Today the Church begins her one year long celebration of the Birth of St. Paul. St. Paul was born 2000 years ago in Tarsus, a small town in southern Turkey. His parents were Jewish and he was raised as a Pharisee. St. Paul was converted to Christianity in about 35 AD, when he was on the way to Damascus to persecute the Church. Pope Benedict declared that for the next year the Church will be celebrating the Holy Year of St. Paul – The man who wrote the bulk of the New Testament and helped to bring Faith in Jesus Christ to the Gentile world.
The principle question of the Gospel today is the question that Jesus puts to his disciples, and it is a question that he puts to us. Jesus asks us the question – “Who do you Say that I Am”? This is the most important question that we need to answer today because our whole relationship with God – the creator of the universe is framed by this question.
Jesus has been with his disciples for over a year. They have lived with him, witnessed the authority of his teaching. These men have seen him cure the sick, cleanse lepers, give sight to the blind, make the lame walk. Jesus asks them the question – “Who do you say that I am”.
First Jesus calls us to follow him
I think that it is important that we pay attention to the plan which Jesus used to reveal himself to the Apostles. In the beginning of Matthews Gospel. Jesus begins his ministry by calling the Apostles Peter and Andrew, James and his brother John. He says to them – “Come and follow me, and I will make you fishers of Men”. Then he sets about curing the sick, the insane and all who were afflicted by the devil. After being with Jesus for over a year, journeying with him, and being sent by Him to proclaim the coming of the Kingdom of God Jesus confronts them with this question – “Who do you say that I am?”
In our relationship with Jesus we witness who he is
Jesus did not show up on a street corner heal some sick guys and then ask this most important of questions, rather he invited the Apostles to follow him, live with him, enter into relationship with him. He led them to discover the answer within themselves, by the guidance of the Holy Spirit to come to know Christ as The Messiah, the anointed one of God. Jesus let his actions and deeds witness to the truth of who he was.
Those with a distant relationship with Jesus (The Jews). Who did they say that He was?
What did the Jews at the time of Christ think? - Some say John the Baptist, or Elijah or one of the other Prophets – a Holy Man to be sure, but nothing profound.
Do we have a distant relationship with Jesus? How do we answer his question?
There are still people today who answer Christ’s question in this way. If we are one of those who answer this question that way, then Jesus is not divine, and if we think about him seriously enough, then we will end up dismissing not only Him but our entire faith. If Jesus is just a prophet, then what do we think of his claim to be the Son of God? Later in the Gospel after Peter’s Confession he is revealed as God’s Son by the Father, and in John’s Gospel he makes that explicit claim. If we think that Christ is one of the Prophets, a holy man, but not divine, then he really ends up being a kind of religious nut – because we don’t take his claim to divinity seriously. He was a nice guy except for that whole son of God thing… He was a nice guy except for that whole drink my blood and eat my flesh thing…

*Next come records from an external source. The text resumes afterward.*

- the reaction O-H* + Ru(tmm)(CO)3 → O-Ru(CO)3(tmm·H)* (Ru(tmm)(CO)3 = tricarbonyl(trimethylenemethane)ruthenium) at a full inhibitor layer of aniline (bound by aniline + OH* → C6H6N* + H2O; 4.2 per nm²), less one molecule per cell, on Cu2O(100) with 5.6 bridging OH per nm² (a model of copper's native oxide)

They can include metastable forms and reference structures, such as a clean host or a free molecule. Learned potentials proposed many of the starting structures, and made any amorphous part.

A slab (C43Cu64H52N6O37Ru), relaxed in r2SCAN+rVV10 with the first 56 atoms held:
203
Lattice="11.9648 0 0 0 11.9648 0 0 0 32.5" pbc="T T F"
H 2.984 0.804 6.008
H 8.967 0.816 6.012
H 5.975 3.802 6.002
H 11.955 3.81 6.005
H 2.991 6.791 6.003
H 8.97 6.787 6
H 5.982 9.79 6.003
H 11.963 9.783 6.015
O 5.976 2.989 6.521
O 11.957 2.994 6.521
O 2.989 5.976 6.522
O 8.971 5.975 6.521
O 5.98 8.975 6.521
O 11.962 8.967 6.53
O 2.984 11.954 6.526
O 8.966 11.963 6.525
Cu 1.565 0.014 7.71
Cu 4.402 0.014 7.711
Cu 7.549 0.019 7.711
Cu 10.384 0.017 7.71
Cu 1.411 3.013 7.706
Cu 4.558 3.011 7.706
Cu 7.394 3.013 7.707
Cu 10.54 3.014 7.707
Cu 1.57 6.001 7.707
Cu 4.406 5.999 7.708
Cu 7.552 5.999 7.706
Cu 10.388 6.001 7.708
Cu 1.416 8.988 7.714
Cu 4.563 8.997 7.707
Cu 7.397 8.995 7.708
Cu 10.542 8.988 7.713
O 5.975 0.001 8.656
O 2.984 2.989 8.651
O 8.967 2.991 8.653
O 5.98 5.982 8.652
O 11.962 5.983 8.652
O 2.992 8.972 8.655
O 8.968 8.971 8.656
O 11.957 11.963 8.655
Cu 2.983 1.487 9.713
Cu 5.978 1.505 9.71
Cu 8.969 1.488 9.714
Cu 11.959 1.503 9.708
Cu 2.985 4.491 9.708
Cu 5.98 4.481 9.716
Cu 8.97 4.493 9.71
Cu 11.96 4.482 9.714
Cu 2.989 7.469 9.715
Cu 5.978 7.486 9.708
Cu 8.969 7.469 9.718
Cu 11.961 7.485 9.71
Cu 2.986 10.476 9.71
Cu 5.977 10.463 9.717
Cu 8.969 10.476 9.71
Cu 11.958 10.46 9.715
O 0.02 2.994 10.789
O 6.014 2.995 10.792
O 3 5.976 10.803
O 8.974 5.975 10.806
O 0.009 8.973 10.787
O 5.984 8.972 10.785
O 2.964 11.957 10.78
O 8.937 11.957 10.78
Cu 1.465 0.074 11.838
Cu 4.457 0.063 11.845
Cu 7.442 0.06 11.846
Cu 10.431 0.074 11.842
Cu 1.535 3.024 11.834
Cu 1.516 8.919 11.844
Cu 7.49 8.909 11.842
Cu 4.528 3.021 11.867
Cu 7.52 3.011 11.85
Cu 10.503 3.009 11.875
Cu 4.512 5.948 11.869
Cu 10.494 5.945 11.859
Cu 1.518 5.971 11.911
Cu 7.495 5.962 11.917
Cu 4.506 8.925 11.881
Cu 10.483 8.923 11.866
O 5.945 0.165 12.905
O 11.928 0.201 12.887
O 3.025 3.004 12.914
O 9.006 2.969 12.934
O 2.998 8.824 12.929
O 8.979 8.809 12.917
O 0.004 5.985 12.971
O 5.986 5.975 12.984
Cu 6.113 10.448 13.667
Cu 0.098 10.498 13.672
Cu 8.947 1.318 13.775
Cu 2.992 1.355 13.758
Cu 0.007 7.644 13.834
Cu 3.083 10.449 13.793
Cu 9.052 10.434 13.784
Cu 0.299 1.704 13.911
Cu 6.253 1.677 13.925
Cu 0.215 4.411 13.941
Cu 6.199 4.399 13.95
Cu 9.114 4.538 13.906
Cu 3.095 4.571 13.898
Cu 3.213 7.243 13.88
Cu 9.201 7.229 13.87
Cu 6.015 7.627 13.859
N 0.333 9.125 14.948
O 2.985 11.89 14.938
N 6.348 9.098 14.982
O 8.955 11.853 14.962
N 6.543 3.03 15.21
N 0.586 3.05 15.203
N 3.484 5.89 15.18
N 9.505 5.878 15.163
H 1.334 9.164 15.152
H 7.342 9.153 15.21
H 4.486 5.757 15.333
H 10.511 5.766 15.307
H 7.537 3.125 15.421
H 1.578 3.17 15.412
H 10.08 2.151 15.517
H 4.021 2.271 15.524
H 3.725 11.898 15.563
H 9.714 11.856 15.562
H 0.989 6.718 15.701
H 7.016 6.692 15.71
H 4.032 8.167 15.92
H 9.943 8.244 15.868
C 5.596 9.614 16.076
C 11.596 9.585 16.1
C 5.838 2.945 16.437
C 11.851 2.934 16.431
C 8.893 5.953 16.44
C 4.369 9.058 16.436
C 10.555 2.413 16.462
C 4.511 2.509 16.468
C 2.866 5.997 16.451
C 10.357 9.054 16.46
H 7.011 11.185 16.5
C 7.591 6.43 16.595
C 1.564 6.481 16.593
H 1.127 11.055 16.585
C 6.058 10.74 16.777
C 0.178 10.615 16.88
C 3.595 9.624 17.444
H 10.622 5.214 17.483
H 4.592 5.283 17.515
C 0.485 3.296 17.641
C 6.461 3.258 17.649
H 7.478 3.636 17.649
H 1.468 3.754 17.639
C 9.62 5.615 17.585
C 3.591 5.691 17.606
C 9.679 9.527 17.579
H 8.91 1.749 17.656
H 2.829 1.95 17.659
C 9.899 2.195 17.662
C 3.841 2.336 17.667
H 2.651 9.162 17.71
H 8.725 9.084 17.847
C 5.274 11.311 17.769
C 7.05 6.625 17.858
C 1.024 6.714 17.851
H 0.025 7.129 17.931
H 6.052 7.037 17.951
C 11.464 11.081 17.996
C 4.033 10.767 18.101
H 5.622 0.243 18.266
C 10.229 10.541 18.353
H 11.891 11.89 18.578
C 11.785 3.083 18.844
C 9.07 5.796 18.847
C 10.513 2.521 18.867
C 4.471 2.629 18.874
C 5.779 3.101 18.851
C 3.043 5.911 18.863
H 3.421 11.229 18.867
C 7.789 6.314 18.995
C 1.763 6.436 18.997
H 9.702 10.916 19.222
H 9.66 5.529 19.717
H 3.634 5.673 19.74
O 7.826 0.681 19.82
H 10.002 2.344 19.805
H 3.946 2.496 19.812
H 0.31 3.368 19.769
H 6.287 3.352 19.775
H 7.365 6.472 19.98
H 1.344 6.628 19.977
O 5.542 8.505 20.023
C 7.223 0.009 20.525
C 5.823 9.429 20.634
O 3.608 0.366 21.621
C 4.617 11.79 21.667
Ru 6.295 10.886 21.789
H 9.031 10.463 22.501
H 8.148 8.853 22.557
C 8.11 9.927 22.692
H 7.98 0.516 23.459
H 5.914 8.708 23.598
C 7.176 10.473 23.627
C 7.082 11.9 23.626
C 5.924 9.786 23.706
H 6.316 0.406 24.23
H 5.134 10.212 24.311

A slab (C43Cu64H52N6O37Ru), relaxed in r2SCAN+rVV10 with the first 56 atoms held:
203
Lattice="11.9648 0 0 0 11.9648 0 0 0 32.5" pbc="T T F"
H 2.984 0.804 6.008
H 8.967 0.816 6.012
H 5.975 3.802 6.002
H 11.955 3.81 6.005
H 2.991 6.791 6.003
H 8.97 6.787 6
H 5.982 9.79 6.003
H 11.963 9.783 6.015
O 5.976 2.989 6.521
O 11.957 2.994 6.521
O 2.989 5.976 6.522
O 8.971 5.975 6.521
O 5.98 8.975 6.521
O 11.962 8.967 6.53
O 2.984 11.954 6.526
O 8.966 11.963 6.525
Cu 1.565 0.014 7.71
Cu 4.402 0.014 7.711
Cu 7.549 0.019 7.711
Cu 10.384 0.017 7.71
Cu 1.411 3.013 7.706
Cu 4.558 3.011 7.706
Cu 7.394 3.013 7.707
Cu 10.54 3.014 7.707
Cu 1.57 6.001 7.707
Cu 4.406 5.999 7.708
Cu 7.552 5.999 7.706
Cu 10.388 6.001 7.708
Cu 1.416 8.988 7.714
Cu 4.563 8.997 7.707
Cu 7.397 8.995 7.708
Cu 10.542 8.988 7.713
O 5.975 0.001 8.656
O 2.984 2.989 8.651
O 8.967 2.991 8.653
O 5.98 5.982 8.652
O 11.962 5.983 8.652
O 2.992 8.972 8.655
O 8.968 8.971 8.656
O 11.957 11.963 8.655
Cu 2.983 1.487 9.713
Cu 5.978 1.505 9.71
Cu 8.969 1.488 9.714
Cu 11.959 1.503 9.708
Cu 2.985 4.491 9.708
Cu 5.98 4.481 9.716
Cu 8.97 4.493 9.71
Cu 11.96 4.482 9.714
Cu 2.989 7.469 9.715
Cu 5.978 7.486 9.708
Cu 8.969 7.469 9.718
Cu 11.961 7.485 9.71
Cu 2.986 10.476 9.71
Cu 5.977 10.463 9.717
Cu 8.969 10.476 9.71
Cu 11.958 10.46 9.715
O 0.021 2.994 10.791
O 6.013 2.995 10.793
O 2.985 5.975 10.804
O 8.985 5.976 10.807
O 0.016 8.973 10.786
O 5.994 8.973 10.784
O 2.959 11.957 10.779
O 8.95 11.958 10.779
Cu 1.467 0.077 11.843
Cu 4.456 0.073 11.835
Cu 7.452 0.077 11.836
Cu 10.443 0.079 11.842
Cu 1.533 3.028 11.842
Cu 7.522 3.027 11.848
Cu 1.522 8.919 11.842
Cu 7.506 8.915 11.834
Cu 4.526 3.025 11.87
Cu 10.503 3.023 11.876
Cu 4.504 5.948 11.859
Cu 10.496 5.949 11.875
Cu 1.51 5.972 11.921
Cu 7.5 5.965 11.911
Cu 4.509 8.925 11.871
Cu 10.499 8.926 11.873
O 5.949 0.192 12.885
O 11.933 0.196 12.896
O 3.024 3.01 12.923
O 9.006 3.004 12.936
O 3.005 8.822 12.925
O 8.99 8.82 12.918
O 0.003 5.987 12.993
O 5.983 5.978 12.966
Cu 0.122 10.483 13.661
Cu 6.119 10.486 13.658
Cu 8.958 1.341 13.759
Cu 3.014 1.363 13.771
Cu 6.032 7.634 13.825
Cu 9.087 10.444 13.782
Cu 3.111 10.452 13.778
Cu 0.309 1.699 13.918
Cu 6.253 1.694 13.92
Cu 6.184 4.41 13.949
Cu 3.137 4.564 13.919
Cu 9.084 4.574 13.916
Cu 3.213 7.238 13.875
Cu 9.203 7.254 13.891
Cu 0.037 7.644 13.859
Cu 0.235 4.417 13.962
N 6.376 9.114 14.934
O 3.036 11.886 14.938
O 8.993 11.872 14.943
N 0.387 9.129 14.959
H 1.391 9.181 15.146
H 7.376 9.156 15.143
N 0.593 3.043 15.211
N 6.55 3.042 15.203
N 3.519 5.902 15.184
N 9.475 5.903 15.189
H 4.524 5.793 15.33
H 10.477 5.77 15.339
H 1.583 3.149 15.433
H 7.549 3.149 15.388
H 10.059 2.212 15.481
H 3.791 11.884 15.543
H 9.755 11.893 15.539
H 4.066 2.178 15.618
H 1.042 6.758 15.744
H 6.988 6.752 15.729
H 4.011 8.246 15.816
H 10.053 8.216 15.974
C 5.658 9.59 16.067
C 11.656 9.629 16.097
C 10.524 2.458 16.434
C 11.838 2.934 16.428
C 4.406 9.073 16.398
C 4.584 2.443 16.54
C 5.886 2.943 16.454
C 2.904 5.967 16.462
C 8.861 6.004 16.465
C 10.441 9.079 16.505
H 1.145 11.173 16.479
C 1.605 6.455 16.623
C 7.564 6.501 16.616
H 7.156 11.048 16.584
C 6.188 10.629 16.848
C 0.208 10.727 16.804
H 4.627 5.201 17.496
H 10.577 5.248 17.513
C 3.683 9.589 17.468
H 8.839 1.841 17.593
C 9.839 2.258 17.621
C 6.537 3.309 17.636
H 7.527 3.749 17.59
C 3.623 5.597 17.602
C 9.584 5.672 17.613
C 9.746 9.611 17.587
C 0.466 3.262 17.651
H 1.472 3.667 17.669
H 2.713 9.162 17.701
H 2.972 1.834 17.809
C 3.971 2.255 17.769
C 1.052 6.602 17.888
C 7.031 6.724 17.878
H 8.809 9.156 17.891
C 5.463 11.139 17.914
C 11.472 11.26 17.876
H 0.056 7.018 17.988
H 6.037 7.148 17.967
C 4.202 10.631 18.226
C 10.252 10.71 18.271
H 11.87 0.164 18.391
H 5.875 11.958 18.494
C 10.437 2.574 18.837
C 11.729 3.087 18.839
C 4.638 2.584 18.944
C 5.917 3.123 18.866
C 3.059 5.726 18.865
C 9.044 5.886 18.874
C 1.773 6.23 19.019
C 7.771 6.427 19.018
H 3.634 11.043 19.051
H 9.701 11.14 19.1
H 1.083 9.826 19.523
H 3.638 5.421 19.73
H 9.633 5.629 19.748
H 9.901 2.426 19.767
H 0.245 3.354 19.772
H 6.446 3.412 19.767
H 4.159 2.435 19.904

What are the bonds / limits on our relationship?
There is another way that we respond to the question – “Who do you say that I am”? We place bounds on our relationship with Christ. What kind of bounds? The bounds of our sin. In this way we are like both Peter and Paul in the other readings today. In the first reading we see that Peter is bound in chains and thrown in prison. For him, the chains and prison were those of persecution, something the Church has suffered from the time of her founding. What chains bind us from fully proclaiming the Gospel, from witnessing fully to the reality of Who Christ is? In the reading from the Acts of the Apostles Peter is freed from those chains by an angel and led back to the house of Mark the Evangelist, (And Peter’s future secretary).
Who do you say that I am?
What are the things that limit how we can answer this question of Christ? What are the chains that are restraining our relationship with Christ?

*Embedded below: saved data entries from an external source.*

Si -3.845 8.879 6
Si 0 8.879 6
Si 3.845 8.879 6
Ni 1.922 1.11 6.785
Ni 5.767 1.11 6.785
Ni 9.612 1.11 6.785
Ni 0 4.44 6.785
Ni 3.845 4.44 6.785
Ni 7.69 4.44 6.785
Ni -1.922 7.769 6.785
Ni 1.922 7.769 6.785
Ni 5.767 7.769 6.785
Si 0 0 7.57
Si 3.845 0 7.57
Si 7.69 0 7.57
Si -1.922 3.33 7.57
Si 1.922 3.33 7.57
Si 5.767 3.33 7.57
Si -3.845 6.659 7.57
Si 0 6.659 7.57
Si 3.845 6.659 7.57
Si 1.922 1.11 9.139
Si 5.767 1.11 9.139
Si 9.612 1.11 9.139
Si 0 4.44 9.139
Si 3.845 4.44 9.139
Si 7.69 4.44 9.139
Si -1.922 7.769 9.139
Si 1.922 7.769 9.139
Si 5.767 7.769 9.139
Ni 0 0 9.924
Ni 3.845 0 9.924
Ni 7.69 0 9.924
Ni -1.922 3.33 9.924
Ni 1.922 3.33 9.924
Ni 5.767 3.33 9.924
Ni -3.845 6.659 9.924
Ni 0 6.659 9.924
Ni 3.845 6.659 9.924
Si 0 2.22 10.709
Si 3.845 2.22 10.709
Si 7.69 2.22 10.709
Si -1.922 5.55 10.709
Si 1.922 5.55 10.709
Si 5.767 5.55 10.709
Si -3.845 8.879 10.709
Si 0 8.879 10.709
Si 3.845 8.879 10.709
Si -1.884 3.33 12.29
Si 1.945 3.314 12.294
Si 5.791 3.338 12.288
Si 0.013 6.637 12.28
Si 3.85 6.638 12.281
Si -3.817 6.667 12.281
Si -5.74 9.965 12.309
Si -1.891 9.981 12.286
Si 1.938 9.972 12.298
Ni 3.883 2.228 13.049
Ni 1.923 5.517 13.028
Ni -1.905 5.55 13.015
Ni 5.779 5.565 13.023
Ni -3.785 8.877 13.024
Ni 0.035 2.22 13.055
Ni 7.714 2.231 13.062
Ni 0.004 8.84 13.053
Ni 3.853 8.832 13.069
Si 5.784 1.073 13.737
Si 9.65 1.091 13.732
Si 1.958 1.103 13.821
Si 3.858 4.459 13.801
Si 7.71 4.473 13.801
Si 1.916 7.719 13.809
Si 5.832 7.767 13.84
Si 0.001 4.451 13.893
Si -1.891 7.728 13.945
Si -1.938 5.524 15.445
Si -3.719 8.874 15.438
Si 7.75 2.145 15.496
Si 0.099 2.229 15.522
Si 3.886 2.203 15.503
Si 1.918 5.53 15.497
Si 5.841 5.543 15.453
Si 0.023 8.764 15.525
Si 4.011 8.846 15.521
Ni 5.804 1.042 15.953
Ni 9.718 1.078 15.953
Ni 7.714 4.316 16.042
Ni 3.869 4.437 16.027
Ni 2.08 7.767 16.039
Ni 2.005 1.077 16.078
Ni 5.961 7.784 16.099
Ni -0.011 4.457 16.161
Ni -1.915 7.668 16.275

• Am I afraid of this kind of relationship with him?
• Am I angry with Christ over my current lot in life?
• What am I afraid of learning if I let my relationship grow to this level?
• Do I fear what others will say of me if I have this kind of relationship with Jesus?
How often do we allow the world to distort our confession of Faith in Jesus Christ because we are unwilling to suffer persecution for the sake of the Gospel? How often is our confession of Faith chained by human expectation, or limitation! Today we can call upon Christ for the courage to witness to the Gospel, to be freed from the chains that hold us down from confessing true faith.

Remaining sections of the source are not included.